I kept asking God for an answer but kept getting back "trust." Since that wasn't an answer that I could give our licensing worker I didn't know what to do with that. We thought through a little more and asked a few more questions and ultimately came to the conclusion that this was not the right fit for our family. But, I was a wreck the rest of the day (a day in which I also almost hit a homeless man who ran out into the street in the dark AND drove home just in time to witness a drunk driver driving back and forth all over our neighbor's yard after screeching around the corner and ploughing past the street sign and large planter...I felt like we were running on adrenaline all day!).
Both Andrew and I felt some guilt about the decision as we thought about those kids having to experience all that they had, but ultimately we had peace about it and prayed for those little boys to be welcomed into a loving home until they could be reunited with their family.
With some distance the response "trust" has made more sense. Ultimately we just had to make the best decision from the information we had and trust that God would honor our willingness to follow Him.
That experience was also a little bit life-changing. The reality that we could have kids in our home at ANY time hit me. Life has been all of a blur for the past year and I've kept telling myself that we would just deal with all the necessary changes when the time came, that I was too busy to think about it now. How stupid. Like I could completely alter my life within the span of 45 minutes and not expect there to be some serious casualties.

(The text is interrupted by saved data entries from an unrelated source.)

In the lab, AgTe (Pnma) shows a band gap of 0.73 eV (orthorhombic).
Task: estimate the BLYP result for AgTe (space group Pnma) (remark: it relaxed far from the starting structure).
Answer: theoretical band gap 0.00 eV

In the lab, CsH (Fm-3m) shows a volume of 32.40 Å³/atom (diffraction).
Q: What does vdW-DF3-opt2 give for rock-salt CsH (space group Fm-3m)?
A: The volume is 30.9 Å³ per atom.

Ultimately I know that whatever plans that we make now, that seem like they are completely life-altering, will probably pale in comparison to what will occur on the day that God brings a child or children into our home. But God has used that call to help us make some necessary changes in the way we live and do ministry and rank our priorities...which has been both a challenging and wonderful thing.
It's not an easy process but in my heart I do trust that God is unfolding something great and will lead us in the direction we should go...even if it turns us upside down.